The conference was our effort to shift the dialogue on hunger and poverty, beginning with those three days in Philadelphia and extending into communities around the country. The task seemed simple: May 2-4, 2012 we hosted over 350 participants in Philadelphia to participate in a conversation around hunger and poverty in the US. But it was also complex: we worked to include an intentional mix of participants from government, universities, nonprofits, philanthropic organizations, the news media, and, most importantly, those who have suffered from hunger and poverty first-hand. We sought to level the field and allow for dialogue across community, across job categories, across culture and across social context and education attainment. We strove to create an environment of equality, diversity and collaboration.
At the opening session,when we finally had a chance to sit down and take it all in, we looked across the sea of people who had filled the room and were amazed. We saw a crowd diverse in so many ways: there were teens and octogenarians, people from all corners of the country (and the globe), those who had flown to Philadelphia in first-class seats and those who were only able to come because we provided a scholarship to cover travel expenses. And everyone was there to learn and find inspiration, not only from big name speakers like Antwone Fisher, but from each other. We found this inspiration in the small moments of the conference: with Gwen Ifill when she talked so intimately and plainly about what we should expect from Washington and what we should not, or when Witness Crystal Sears, during the opening plenary, described her house burning down only to get the long-fought deed to it a few days after the fire. We were moved to tears in the youth session, when young poets described in eloquent detail their hidden hunger. Hunger is an ugly and painful topic, and many panelists and audience members alike struggled to get through the sessions, but found themselves supported and encouraged by those around them.
The warmth, the support, the inspiration that we felt, reached beyond the typical conference experience. It got us thinking about the Beloved Community, an idea popularized by Dr. Martin Luther King, Jr. The Beloved Community is the end goal toward which nonviolent activists reach. It describes a “truly brotherly society” in which enemies can meet as friends, the disenfranchised can sit with those in power, and that all people in our society can come together and relate. And with that poverty, racism and injustice have the potential to be eradicated. In Dr. King’s eyes, and in ours, the Beloved Community is a lofty goal, difficult to achieve but very much possible and a necessity in these most difficult times.
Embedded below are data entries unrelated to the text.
Approximate values from a learned model for real and hypothetical materials (not calculations)

crystal  symmetry  system  theory  remark  transition level above valence band (0/-1) [eV]
BN  P63mc  C on N's site  ML-HSE06  further charges may be stable  0.86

Properties predicted by machine learning for known or invented materials (not simulated directly).

crystal; symmetry; method; plasma energy [eV]
Y2Pd4GaAl3; P-4m2; ML-DFT (r2SCAN); 4.9
Sr4Au2Zn; R-3m; ML-DFT (r2SCAN); 3.1
RbMnPaS3; Cmcm, no. 63; ML-DFT (r2SCAN); 1.1
CaRhIn2Ni2; Pmma, no. 51; ML-DFT (r2SCAN); 3.5
La5Y3; Cmmm; ML-DFT (r2SCAN); 3.0
V2Al5; P4/mbm, no. 127; ML-DFT (r2SCAN); 1.9
Ni19Si12; C2, no. 5; ML-DFT (r2SCAN); 2.3
CaNi2Sb2; I4/mmm; ML-DFT (r2SCAN); 4.6
TaAs2Se2S4; P-1, no. 2; ML-r²SCAN+rVV10; 1.7
YZrAs2; P6_3/mmc, no. 194; ML-DFT (r2SCAN); 3.4
Sc4Ca3Ni; P4/mmm; ML-DFT (r2SCAN); 2.4
Ta7InHg3PbC3; P-3m1, no. 164; ML-DFT (r2SCAN); 4.1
# Estimates from a network trained on simulations for real and hypothetical materials (not first-principles results)

When MgAu(110) covered by NbAs$_2$(10$\bar{1}$) is calculated with ML-r2SCAN+rVV10 (remark: this method failed a lab check), the separation work is 1.42 J/m².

Looking back, we see that in our own small way, the conference was a success in modeling the Beloved Community. Some may have disagreed on how to end hunger and poverty, but everyone was committed to working toward our shared goal. We think about the power of true community in Dr. King’s eyes:
“The end is reconciliation; the end is redemption; the end is the creation of the Beloved Community. It is this type of spirit and this type of love that can transform opponents into friends. It is this type of understanding goodwill that will transform the deep gloom of the old age into the exuberant gladness of the new age. It is this love which will bring about miracles in the hearts of men.”
We will strive to create this understanding, and to bring to fruition the miracle that is in our hearts: a society that has moved beyond hunger. We know that this won't be easy. In fact, we came out of the conference with a 9-step call to action, with plans for mobilizing others and advocating both locally and nationally. Each of these actions requires a coordinated effort, not only by the "usual suspects" of anti-poverty advocates but also among people across all segments of society who believe that hunger must end. It is only by working across boundaries and beyond our individual perceptions that we can begin to create a whole community of open dialogue, progress and shared success. Dr. King’s vision was relentless and his aspiration unending… so is ours. We hope you continue to join us.